Perhaps a good example of someone who is generally thought of as bad might be Adolf Hitler. Most of the actions he initiated after becoming chancellor of Germany resulted in bad things happening to a huge number of people, including in the end, many of his own devoted followers. So was Hitler bad? No doubt the Furher may have had his good side, but in effect we have here a man who plunged humankind into the most destructive war in history. What made Hitler bad is another question. Probably a combination of many factors. From childhood experiences through the first world war etc. his ideas were formed. To say he was simply insane doesn't seem correct to me. It must be that Hitler's 'badness' began as thoughts. However, these were powerful thoughts, capable of influencing the minds of many others, and in fact, whipping them up into a frenzy of racial hatred for example. He could do it I assume because he had some kind of gift of oratory, and a kind of charisma for the Germans of the time. Anyway, it's hard to say in the face of something like the NAZIs that there's no good or bad people. So it seems to me anyway.
Why is it different for nazi's? Did they all join out of evil? I'd rather judge them individually. Hitler can be considered a bad person because his bad deeds overshadowed the good.

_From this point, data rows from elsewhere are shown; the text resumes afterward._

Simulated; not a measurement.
{"formula": "RbPb2YF8", "space_group": "Pmmm", "property": "refractive index and optical absorption", "method": {"name": "r²SCAN with spin–orbit coupling, by independent particles, with the shift that would give HSE06's gap without the coupling, and without excitons, local fields or phonons", "program": "dft", "known_error": "In our tests it missed 15 measured gaps of compounds of Tl, Pb or Bi by 0.4 eV on average, mostly too low, and eight refractive indices were 4% too high."}, "notes": ["Each transition is smeared by 0.1 eV, which limits how well an onset is placed.", "In our tests on five halides of Tl or Pb, HSE06's gap with the coupling was 0.4 to 1.0 eV narrower than the measured one.", "The remaining notes are on the crystal's structure and ground state.", "The gap of a halide in r²SCAN is typically 25 to 35% too narrow, by our tests.", "With spin–orbit coupling a gap in r²SCAN is usually too narrow, so it needn't be nearer the real one than the gap without."], "values": {"refractive_index_at_long_wavelengths": 1.67, "electronic_permittivity": 2.79, "refractive_index_at_589_nm": 1.69, "refractive_index_at_589_nm_by_polarisation": {"along a": 1.68, "along b": 1.69, "along c": 1.7}, "birefringence_at_long_wavelengths": 0.019, "birefringence_at_589_nm": 0.02, "abbe_number": 40, "onset_of_direct_absorption_at_1_per_μm_eV": 5.74, "onset_above_band_gap_eV": 0.42, "onset_of_direct_absorption_at_10_per_μm_eV": 5.89, "direct_absorption_at_589_nm_per_μm": 0, "efficiency_of_an_ideal_solar_cell_0.5_μm_thick_by_direct_absorption_percent": 0.0}, "structure": {"cell": {"a": 4.085, "b": 6.031, "c": 8.227}, "sites": [["Rb", "1a", 0, 0, 0], ["Pb", "2t", 0.5, 0.5, 0.2467], ["Y", "1c", 0, 0, 0.5], ["F", "2o", 0.5, 0.2878, 0], ["F", "2p", 0.5, 0.2025, 0.5], ["F", "4u", 0, 0.2428, 0.2913]], "relaxed_in": "r²SCAN", "starting_structure": "a calculated one from the Alexandria database"}, "ground_state": {"method": "r²SCAN", "program": "dft", "energy_above_hull_meV_per_atom": 38, "magnetic_order": "none"}, "notes_on_the_results": {"notes": ["Every transition is moved up by 0.91 eV, which without the coupling would make the least direct gap 5.90 eV, as in HSE06. The coupling narrows r²SCAN's least direct gap by 0.37 eV, to 4.62 eV, which the shift makes 5.54 eV. It narrows r²SCAN's band gap by 0.37 eV, and the same change turns the 5.69 eV in HSE06 into 5.32 eV.", "The polarisations' onsets lie close together: their spread, from where one reaches 1 per μm to where all do, is 0.07 eV.", "Up to 13 eV, the mean ε₂, smoothed by 0.1 eV, has peaks of 3.1 at 6.3 eV, 3.5 at 7.8 eV and 2.4 at 10.0 eV.", "Without the coupling, by the same functional and shift, absorption would reach 1 per μm at 6.17 eV, which is 0.48 eV above its band gap of 5.69 eV; the spread between polarisations would be 0.27 eV; the index at 589 nm would be 1.67; the Abbe number would be 45.6; a film's efficiency would be 0.0%."]}, "run_times": {"this_property": ["r²SCAN single point (12 atoms, 48 k-points): 10 s on 4 vCPUs (Intel Xeon).", "HSE06 single point with band energies (12 atoms, 45 k-points, bands at 8 k-points): 17 s on 16 vCPUs (Intel Xeon).", "r²SCAN+SOC single point with band energies (12 atoms, 48 k-points, with a search for the band edges over many further k-points): 9 s on 16 vCPUs (AMD EPYC).", "r²SCAN+SOC single point with independent-particle optics (12 atoms, 105 k-points, 6,720-point k-mesh for the optics, 198 bands): 14 min on 16 vCPUs (AMD EPYC).", "r²SCAN single point with independent-particle optics (12 atoms, 105 k-points, 6,720-point k-mesh for the optics, 99 bands): 1.9 min on 16 vCPUs (Intel Xeon).", "r²SCAN single point with independent-particle optics (12 atoms, 90 k-points, 45-point k-mesh for the optics, 99 bands, k·p interpolation between the k-points): 51 s on 4 vCPUs (Intel Xeon).", "Together these used 4.3 vCPU-hours."]}}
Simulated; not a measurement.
{"formula": "CaCoRuO6", "space_group": "P312", "property": "Bader charges", "method": {"name": "r²SCAN+U (U = 2.3 eV on Co), with Bader's analysis of the density", "program": "our DFT code", "known_error": "In our tests on over 100 crystals, our DFT code's and VASP's mean charges of an element differed by 0.01 e in the median, and by about 0.3 e at most, in perchlorates, where our DFT code's match a calculation with all the electrons."}, "notes": ["A Bader charge is not an oxidation state: in a salt it's usually smaller, and in an alloy it also counts how the atoms share the space.", "Our own script averages the atoms' charges, and gives any maximum of the density on a bond between two like atoms of a non-metal or metalloid to those atoms.", "The remaining notes are on the crystal's structure and ground state.", "r²SCAN+U can choose the wrong magnetic order, or give one to a crystal that really has none."], "caution": "The crystal's structure or ground state is in some doubt; see the notes after the results.", "structure": {"cell": {"a": 4.986, "c": 4.964}, "sites": [["Ca", "1a", 0, 0, 0], ["Co", "1d", "1/3", "2/3", 0.5], ["Ru", "1f", "2/3", "1/3", 0.5], ["O", "6l", 0.003, 0.3816, 0.7089]], "relaxed_in": "r²SCAN+U (U = 2.3 eV on Co)", "starting_structure": "a calculated one from the Alexandria database"}, "values": {"mean_charges_e": {"Ca": 1.68, "Co": 1.59, "Ru": 2.33, "O": -0.93}, "mean_basin_volumes_Å3": {"Ca": 12.3, "Co": 6.8, "Ru": 9.1, "O": 13.1}}, "ground_state": {"method": "r²SCAN+U", "program": "our DFT code", "energy_above_hull_meV_per_atom": 72, "magnetic_order": "antiferromagnetic"}, "notes_on_the_results": {"notes": ["The remaining notes are on the crystal's structure and ground state.", "The crystal has moments on Ru, which has no U, and in our tests on such compounds so narrow a gap in r²SCAN+U was typically a seventh of HSE06's.", "The ground state leaves out spin–orbit coupling, which is strong on Ru, and can change or remove the moments, and with them the order and any gap."]}, "run_times": {"this_property": ["Our DFT code, r²SCAN+U single point with Bader charges (18 atoms, 196 k-points, spin-polarised): 48 s on 16 vCPUs (AMD EPYC)."]}}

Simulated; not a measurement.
{"formula": "Pb2NpO5", "space_group": "Immm", "property": "band gap", "method": {"name": "HSE06, without phonons or spin–orbit coupling", "program": "dft", "known_error": "We have no test on such magnets, and in our tests on four magnetic dioxides of actinides HSE06 missed the measured gap by 0.3 eV on average."}, "notes": ["Whether the gap is direct is judged in the zone of the magnetic cell, which is twice as large as the crystal's primitive cell and folds its bands.", "Spin–orbit coupling, which is left out, splits a partly filled f shell, and may change this gap markedly.", "The remaining notes are on the crystal's structure and ground state.", "A partly filled 5f shell has several states in r²SCAN, and a calculation can end in one that is up to 0.1 eV per atom above the lowest, with another gap and another ranking of the magnetic orders.", "The ground state's moments on neptunium are the spins alone, without the orbital moments that spin–orbit coupling brings. The real moments on neptunium, and their order, may be quite different, or they may vanish.", "r²SCAN puts the filled 5f levels of neptunium too high and the empty ones too low, so the real gap may be much wider than r²SCAN's, as it was by 1.5 to 2 eV in our tests of three dioxides.", "r²SCAN can choose the wrong magnetic order, or give one to a crystal that really has none."], "values": {"band_gap_eV": 3.02, "gap_type": "indirect", "least_direct_gap_eV": 3.12, "band_gap_with_spin_orbit_eV": null}, "structure": {"cell": {"a": 4.236, "b": 5.873, "c": 10.535}, "sites": [["Pb", "4i", 0, 0, 0.3289], ["Np", "2a", 0, 0, 0], ["O", "2b", 0, 0.5, 0.5], ["O", "8l", 0, 0.2353, 0.1432]], "relaxed_in": "r²SCAN", "starting_structure": "a calculated one from the Alexandria database"}, "ground_state": {"method": "r²SCAN", "program": "dft", "energy_above_hull_meV_per_atom": 2, "band_gap_eV": 1.92, "band_gap_with_spin_orbit_eV": 1.6, "magnetic_order": "antiferromagnetic"}, "notes_on_the_results": {"notes": ["HSE06 with spin–orbit coupling isn't set up here for magnets. The change that the coupling makes in r²SCAN would leave a gap of 2.70 eV, but what it does to this partly filled shell there needn't hold in HSE06."]}, "run_times": {"this_property": ["HSE06 single point with band energies, 2 runs (16 atoms, 30 k-points, bands at 5 k-points, spin-polarised): 5.7 to 9.1 min each on 16 vCPUs.", "PBEsol+U single point, 2 runs (16 atoms, 12 k-points, spin-polarised): 11 to 13 s each on 4 vCPUs (Intel Xeon 6975P-C).", "PBEsol+U search for the lowest filling of the orbitals (16 atoms, 12 k-points, spin-polarised, light settings): 16 s on 4 vCPUs (Intel Xeon Platinum 8488C).", "Together these used 4.0 vCPU-hours."]}}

This really is sort of a trick question because the trick is assuming that everyone has the same measure of good and bad. It is a trick also because even an individuals metrics for good and bad vary from day to day from circumstance to circumstance. It is a singularly poor way to apprehend phenomena, regardless your passions about things.
It's different for the other NAZis, bad as they were, because Hitler was the one who empowered the others. Without him, they would probably never have been in the position to act as they did. Hard to know much about Adolph's 'good deeds'. History doesn't record that many.

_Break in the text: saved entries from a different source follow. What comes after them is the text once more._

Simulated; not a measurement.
{"formula": "RhAs3", "space_group": "Im-3", "property": "the elastic constants, and the bulk, shear and Young's moduli, in a hybrid", "method": {"name": "small strains in a hybrid, starting from the crystal as relaxed in r²SCAN0", "program": "dft", "run_in": "r²SCAN0", "as_run": ["The DFT code strained the relaxed crystal in r²SCAN0. Its stresses are corrected for a coarse k-mesh by runs of r²SCAN. r²SCAN has next to no gap there, so a second coarse mesh checks that correction. With unscreened exchange a metal's shear constants may be further off."], "in_general": "The crystal is strained slightly along each independent direction, in the hybrid that relaxed it and its own magnetic order. Each cell's atoms are relaxed on a coarse k-mesh, and r²SCAN's change of stress on a fine one corrects for that, except in a magnetic or correlated insulator, or where a strain nearly closes r²SCAN's gap. The moduli are Hill's means at 0 K. The DFT code relaxes the crystal and each strained cell's atoms, and gives the stresses. Our own scripts combine them and fit the constants.", "caveats": ["Those differ slightly, which adds to the error of any difference between the runs, and can by itself fail a check."]}, "notes": ["The DFT code strained the relaxed crystal in r²SCAN0. Its stresses are corrected for a coarse k-mesh by runs of r²SCAN. r²SCAN has next to no gap there, so a second coarse mesh checks that correction. With unscreened exchange a metal's shear constants may be further off."], "structure": {"cell": {"a": 8.419}, "sites": [["Rh", "8c", 0.25, 0.25, 0.25], ["As", "24g", 0, 0.1453, 0.3489]], "relaxed_in": "r²SCAN0", "starting_structure": "a measured one from the Crystallography Open Database"}, "values": {"bulk_modulus_in_GPa": 144, "shear_modulus_in_GPa": 97, "Young's_modulus_in_GPa": 238}, "notes_on_the_results": {"notes": ["Elastic constants in GPa (atoms relaxed under strains of about 2%): C₁₁ = 284, C₁₂ = 73.4, C₄₄ = 92.4.", "A polycrystal, by Hill's mean: bulk modulus 144 GPa, shear modulus 97.3 GPa, Young's modulus 238 GPa, Poisson's ratio 0.22.", "With 64 k-points on the coarse mesh in place of 27, the bulk and shear moduli are 143 and 96.8 GPa, and single strains' stiffnesses move by up to 2%.", "Held at r²SCAN0's lattice and not its own, and with its atoms relaxed, r²SCAN gives a bulk modulus of 147 GPa and a shear modulus of 87.8 GPa."], "on_the_method": {"caveats": ["With 64 k-points on the coarse mesh in place of 27, the bulk and shear moduli are 143 and 96.8 GPa, and single strains' stiffnesses move by up to 2%."]}}, "run_times": {"this_calculation": ["r²SCAN relaxation in a fixed cell for the elastic constants, 3 runs (16 atoms, 8×8×8 k-mesh): from 36 s (3 steps) to 4.4 min (5 steps) on 16 vCPUs, summing to 6.5 min.", "r²SCAN0 relaxation in a fixed cell for the elastic constants, 2 runs (16 atoms, 3×3×3 k-mesh, 3 steps): 32 s to 1.7 min each on 16 vCPUs.", "r²SCAN single point for the elastic constants, 4 runs (16 atoms): from 7 s (3×3×3 k-mesh) to 11 s (4×4×4 k-mesh) on 4 vCPUs (AMD EPYC), summing to 36 s.", "r²SCAN single point for the elastic constants, 2 runs (16 atoms, 8×8×8 k-mesh): 89 to 90 s each on 16 vCPUs (Intel Xeon).", "r²SCAN0 single point for the elastic constants, 2 runs (16 atoms, 4×4×4 k-mesh): 4.8 to 4.9 min each on 16 vCPUs (Intel Xeon).", "Together these used 5.7 vCPU-hours."]}}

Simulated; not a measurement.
{"formula": "La3Y2Ge3", "space_group": "P6_3/mcm", "property": "electric field gradients and quadrupole couplings", "method": {"name": "r²SCAN", "program": "dft", "known_error": "In our tests on 74 crystals, none a known magnet or with a U, 83 quadrupole couplings lay typically 10% from the measured ones, but small ones can be far off, and in four salts with nearly degenerate d orbitals Fe's Mössbauer splittings were mostly 1.6 to 3 times too large."}, "notes": ["The gradients are for atoms at rest. Vzz is the tensor's principal value of largest size. A coupling is the size of eQVzz/h, for the isotope's tabulated quadrupole moment Q (Stone, IAEA, INDC(NDS)-0833, 2021).", "The gradients are those of the magnetic state, whose order, uneven filling of the orbitals or slight distortion can give a site a gradient or an asymmetry that the structure's symmetry forbids. Where it makes a site's atoms differ, the largest is given. An NQR line leaves out the hyperfine field of that order, which would split it."], "caution": "Some of these results are doubtful; see the notes after them.", "structure": {"cell": {"a": 8.897, "c": 6.621}, "sites": [["La", "6g", 0.2583, 0, 0.25], ["Y", "4d", "1/3", "2/3", 0], ["Ge", "6g", 0.6087, 0, 0.25]], "relaxed_in": "r²SCAN", "starting_structure": "a guess, made by putting other elements into a known structure and scaling its cell"}, "values": {"sites": {"La": {"Vzz_1e21_V_per_m2": -12.8, "asymmetry": 0.19, "Vzz_axis": "at right angles to c (towards a neighbouring Ge)", "isotope": "139La", "quadrupole_coupling_size_MHz": 63.9, "highest_NQR_line_MHz": 13.7}, "Y": {"Vzz_1e21_V_per_m2": 0.26, "asymmetry": 0.0}, "Ge": {"Vzz_1e21_V_per_m2": 5.96, "asymmetry": 0.77, "isotope": "73Ge", "quadrupole_coupling_size_MHz": 28.2, "highest_NQR_line_MHz": 4.47}}}, "ground_state": {"method": "r²SCAN", "program": "dft", "energy_above_hull_meV_per_atom": 50, "magnetic_order": "ferromagnetic", "kind_of_order_is_decided_in_this_method": false}, "notes_on_the_results": {"notes": ["At Y and Ge, a coarser mesh of k-points may change the gradient by up to a quarter, or by 0.04 × 10²¹ V/m² where it is small.", "The remaining notes are on the crystal's structure and ground state.", "The magnetic order is undecided, since the lowest states are too close to rank with confidence. DFT often gives a metal weak moments that the real one lacks, so this one's may not be real."]}, "run_times": {"this_property": ["r²SCAN single point with electric field gradients, 2 runs (16 atoms, spin-polarised): 74 s (490 k-points) and 95 s (288 k-points) on 16 vCPUs."]}}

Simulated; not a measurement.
{"formula": "BaZnF4", "space_group": "Cmc2_1", "property": "relaxed structure and ground state", "method": {"name": "r²SCAN+rVV10", "program": "dft", "in_general": "The crystal is relaxed with density functional theory in a plane-wave PAW code, using r²SCAN+rVV10, with spin. That is r²SCAN, a meta-GGA functional, with the nonlocal rVV10 term for dispersion forces. DFT starts from a learned potential's guess (PET-MAD or PET-OMat) where that lies near the starting structure, and from the starting structure too where the guess goes far. A few collinear magnetic orders are tried wherever a moment survives, and the relaxation keeps the starting symmetry unless such an order lowers it. All this is at 0 K, for perfectly ordered crystals, without zero-point energy, spin–orbit coupling or a Hubbard U."}, "values": {"volume_Å3_per_atom": 14.48, "density_g_per_cm3": 5.33, "formation_energy_eV_per_atom": -3.449, "cohesive_energy_eV_per_atom": 4.69, "band_gap_eV": 5.38, "least_direct_gap_eV": 5.38, "magnetic_order": "none"}, "structure": {"cell": {"a": 4.214, "b": 14.315, "c": 5.762}, "sites": [["Ba", "4a", 0, 0.1443, 0], ["Zn", "4a", 0, 0.4101, 0.0334], ["F", "4a", 0, 0.0782, 0.5396], ["F", "4a", 0, 0.3003, 0.2419], ["F", "4a", 0, 0.3278, 0.7632], ["F", "4a", 0, 0.4732, 0.3539]], "relaxed_in": "r²SCAN+rVV10", "starting_structure": "a measured one from the Crystallography Open Database", "before_relaxation": {"space_group": "Cmc2_1", "cell": {"a": 4.204, "b": 14.573, "c": 5.848}, "sites": [["Ba", "4a", 0, 0.1474, 0], ["Zn", "4a", 0, 0.413, 0.037], ["F", "4a", 0, 0.0807, 0.5455], ["F", "4a", 0, 0.3022, 0.2374], ["F", "4a", 0, 0.3336, 0.7662], ["F", "4a", 0, 0.4712, 0.3626]]}}, "measured": ["Measured at 290 K: a = 4.204 Å, b = 14.573 Å and c = 5.848 Å (Posse et al., Acta Crystallographica B, 2009; COD 2104455). The relaxed volume is 3.0% smaller. In the measured cell, the relaxed fractional coordinates put every atom within 0.09 Å of its measured place."], "notes_on_the_results": {"notes": ["Relaxed BaZnF₄: space group Cmc2_1, 12 atoms in the primitive cell, 14.48 Å³ per atom, 5.33 g/cm³", "Neighbours: Ba has 11 F at 2.63 to 3.25 Å [2 more F at 3.82 Å]. Zn has 6 F at 1.95 to 2.11 Å [ZnF₆ octahedron, angles 79 to 96°]. F1 has 2 Zn at 2.11 Å (171° apart) and 3 Ba (1 at 2.82, 1 at 3.19 and 1 at 3.25 Å). F2 has 1 Zn at 1.98 Å and 3 Ba (1 at 2.63 and 2 at 2.70 Å). F3 has 1 Zn at 1.95 Å and 3 Ba (2 at 2.63 and 1 at 2.96 Å). F4 has 2 Zn at 1.96 and 2.06 Å (148° apart) and 2 Ba at 2.82 Å. The shortest Ba–Zn distance is 3.50 Å and Zn–Zn 3.86 Å.", "Formation energy: −3.449 eV per atom, from bcc Ba (space group Im-3m), hcp Zn (space group P6_3/mmc) and F₂ molecules.", "Magnetism: no moments survive from a start with parallel spins.", "Band gap (r²SCAN+rVV10): 5.38 eV, direct, at Γ."]}, "run_times": {"this_calculation": ["r²SCAN+rVV10 single point, 2 runs (12 atoms): 18 s (216 k-points) and 25 s (48 k-points, spin-polarised) on 4 vCPUs (AMD EPYC).", "r²SCAN+rVV10 relaxation (12 atoms, 48 k-points, 8 steps): 60 s on 4 vCPUs (AMD EPYC).", "r²SCAN+rVV10 single point with band energies (12 atoms, 48 k-points, bands at 83 k-points): 11 s on 16 vCPUs (Intel Xeon).", "r²SCAN+rVV10 single point with band energies (12 atoms, 48 k-points, bands at 18 k-points): 11 s on 4 vCPUs (AMD EPYC).", "Together these used 11 vCPU-minutes."]}}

Simply proves the point that sorting by category of good and bad, is a singularly poor way to apprehend phenomena.
I think it was just a case of hurt feelings. Germany's feelings as members of the human race were hurt after the big world war happened. So Hitler comes along with all this feeling and emotion, and all these guys get behind him like, "We're not a bunch of losers." It's really easy to make the whole thing epic when it was probably rather childish. Hitler's hatred of the Jews was just Germany's projecting its own inferiority complex upon another people.
Clear and present danger, is sufficient. Your doubting is not a significant statistic as far as my thinking.
Given a choice between things and consciously and intentionally choosing to harm another being, be it physically or psychologically, when it could have been avoided constitutes what would, in my eyes, be a bad person.
many both good and bad things have a rather large consensus of agreement as to which they are. granted people can and do deceive themselves and each other. and yes indeed, beliefs, both dominant and otherwise, are among the means by which they do. and yet, even from birth, before even linguistic communication is learned, bennifit and harm are perfectly capable of being recognized. possibly before enculturation, a child is better able to do this, then most adults.
I agree that we possess reflexes for clear and present danger and these are wholly self centered. They work sometimes in a group because as group, species of mammal, we have the same essential needs. If indeed there is a universal sentience on the issue of right and wrong then there need be no education of polite custom and more than any no guilty violation can occur.
'Bad' is a human invention that depends on time, culture and circumstances. What is 'bad' today might be acceptable tomorrow. What is acceptable today might have been considered 'bad' in another time, culture or circumstance. It is very strongly intermingled with our dualistic view of the world. Good against bad. In Nature there is no 'good' or 'bad'.